Monday, June 18, 2012

Cry, the Beloved Country

  
Cry, the beloved country, for the unborn child that is the inheritor of our fear. Let him not love the earth too deeply. Let him not laugh too gladly when the water runs through his fingers, nor stand too silent when the setting sun makes red the veld with fire. Let him not be too moved when the birds of his land are singing, nor give too much of his heart to a mountain or a valley. For fear will rob him of all if he gives too much.
Alan Paton - Cry, the Beloved Country. 
Published in 1948.


The nude hills of Nepal captured in the first two images. Compare that to the hills and valleys fully covered by woods and forests in Japan below.

 
 

 I have never been able to understand why the most industrialised country in the world can have 70% of its land under forest cover while we, the least developed, cannot. It is not that industries and urbanisation has consumed our forest areas. It makes me want to cry at this sorry state of affairs. 




Where the forest cover is intact, like this place in Terathum, I could hear and see birds and even espy some small animals. And there was so much water! So much water!! 

" Let him not laugh too gladly when the water runs through his fingers......."
because I don't think that this beautiful forest cover will remain for I could already hear the crack of the axe against an old chestnut tree.
 
Just a few kilometres away in Dhankuta where the hills are mostly bereft of trees, water is a scarce commodity. 

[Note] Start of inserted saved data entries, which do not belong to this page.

Relaxed structures: SrI2

In SrI2, every I atom was replaced by Cl or Br. Each began in the structure of SrI2, and the atoms and the lattice relaxed within its symmetry.

SrI2 (R-3m), relaxed in rVV10 (our DFT code):
{"group": "R-3m", "cell": {"a": 4.774, "c": 20.564}, "sites": [["I", "6c", 0, 0, 0.2449], ["Sr", "3a", 0, 0, 0]]}

SrI2 (R-3m), relaxed in optB88-vdW (CP2K):
{"group": "R-3m", "cell": {"a": 4.752, "c": 21.044}, "sites": [["I", "6c", 0, 0, 0.2468], ["Sr", "3a", 0, 0, 0]]}

SrCl2 (Fm-3m), relaxed in BEEF-vdW (VASP):
{"group": "Fm-3m", "cell": {"a": 7.096}, "sites": [["Cl", "8c", 0.25, 0.25, 0.25], ["Sr", "4a", 0, 0, 0]]}

SrBr2 (Fm-3m), relaxed in HSE06+D3 (VASP):
{"group": "Fm-3m", "cell": {"a": 7.372}, "sites": [["Br", "8c", 0.25, 0.25, 0.25], ["Sr", "4a", 0, 0, 0]]}

SrBr2 (Fm-3m), relaxed in rVV10 (our DFT code):
{"group": "Fm-3m", "cell": {"a": 7.399}, "sites": [["Br", "8c", 0.25, 0.25, 0.25], ["Sr", "4a", 0, 0, 0]]}

SrBr2 (Fm-3m), relaxed in r2SCAN+D3(BJ) (our DFT code):
{"group": "Fm-3m", "cell": {"a": 7.359}, "sites": [["Br", "8c", 0.25, 0.25, 0.25], ["Sr", "4a", 0, 0, 0]]}

SrBr2 (Fm-3m), relaxed in BEEF-vdW (VASP):
{"group": "Fm-3m", "cell": {"a": 7.522}, "sites": [["Br", "8c", 0.25, 0.25, 0.25], ["Sr", "4a", 0, 0, 0]]}

SrBr2 (Fm-3m), relaxed in optB88-vdW (CP2K):
{"group": "Fm-3m", "cell": {"a": 7.412}, "sites": [["Br", "8c", 0.25, 0.25, 0.25], ["Sr", "4a", 0, 0, 0]]}
Relaxed structures: Fe7Ni

A uniaxial stress strained Fe7Ni along [110]. Positive strain is tensile. The atoms and the rest of the lattice relaxed, so that the only stress is the imposed one.

Fe7Ni (Im-3m), spin-polarized, relaxed in PBE (VASP):
{"group": "Im-3m", "cell": {"a": 5.697}, "sites": [["Fe", "6b", 0, 0, 0.5], ["Fe", "8c", 0.25, 0.25, 0.25], ["Ni", "2a", 0, 0, 0]]}

Fe7Ni (Im-3m), -3% uniaxial strain along [110], spin-polarized, relaxed in PBE (VASP):
{"group": "Fmmm", "cell": {"a": 5.814, "b": 7.815, "c": 8.049}, "sites": [["Fe", "4b", 0, 0, 0.5], ["Fe", "8c", 0, 0.25, 0.25], ["Fe", "8d", 0.25, 0, 0.25], ["Fe", "8e", 0.25, 0.25, 0], ["Ni", "4a", 0, 0, 0]]}

Fe7Ni (Im-3m), -1.5% uniaxial strain along [110], spin-polarized, relaxed in PBE (VASP):
{"group": "Fmmm", "cell": {"a": 5.751, "b": 7.936, "c": 8.052}, "sites": [["Fe", "4b", 0, 0, 0.5], ["Fe", "8c", 0, 0.25, 0.25], ["Fe", "8d", 0.25, 0, 0.25], ["Fe", "8e", 0.25, 0.25, 0], ["Ni", "4a", 0, 0, 0]]}

Fe7Ni (Im-3m), +1.5% uniaxial strain along [110], spin-polarized, relaxed in PBE (VASP):
{"group": "Fmmm", "cell": {"a": 5.653, "b": 8.057, "c": 8.177}, "sites": [["Fe", "4b", 0, 0, 0.5], ["Fe", "8c", 0, 0.25, 0.25], ["Fe", "8d", 0.25, 0, 0.25], ["Fe", "8e", 0.25, 0.25, 0], ["Ni", "4a", 0, 0, 0]]}

Fe7Ni (Im-3m), +3% uniaxial strain along [110], spin-polarized, relaxed in PBE (VASP):
{"group": "Fmmm", "cell": {"a": 5.617, "b": 8.055, "c": 8.298}, "sites": [["Fe", "4b", 0, 0, 0.5], ["Fe", "8c", 0, 0.25, 0.25], ["Fe", "8d", 0.25, 0, 0.25], ["Fe", "8e", 0.25, 0.25, 0], ["Ni", "4a", 0, 0, 0]]}

Fe7Ni (Im-3m), +3% uniaxial strain along [110], other dimensions held, spin-polarized, relaxed in PBE (VASP):
{"group": "Fmmm", "cell": {"a": 5.697, "b": 8.056, "c": 8.298}, "sites": [["Fe", "4b", 0, 0, 0.5], ["Fe", "8c", 0, 0.25, 0.25], ["Fe", "8d", 0.25, 0, 0.25], ["Fe", "8e", 0.25, 0.25, 0], ["Ni", "4a", 0, 0, 0]]}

"Let him not be too moved when the birds of his land are singing, nor give too much of his heart to a mountain or a valley. For fear will rob him of all if he gives too much."

Images:
Top: Flying over denuded Nepal with the beautiful snowy mountains to the north.
2nd from top: Denuded hills of Panchthar district
3rd from top: Hills around beautiful Mie Prefecture 三重県  fullly covered with trees
4th from top: Hills of Shizuoka Prefecture 静岡県 also fully clad in green.
5th from top: The forested hills in Hyogo Prefecture 兵庫県 in blazing autumn colours.
Bottom: Terathum District's hills with mixed forest still intact.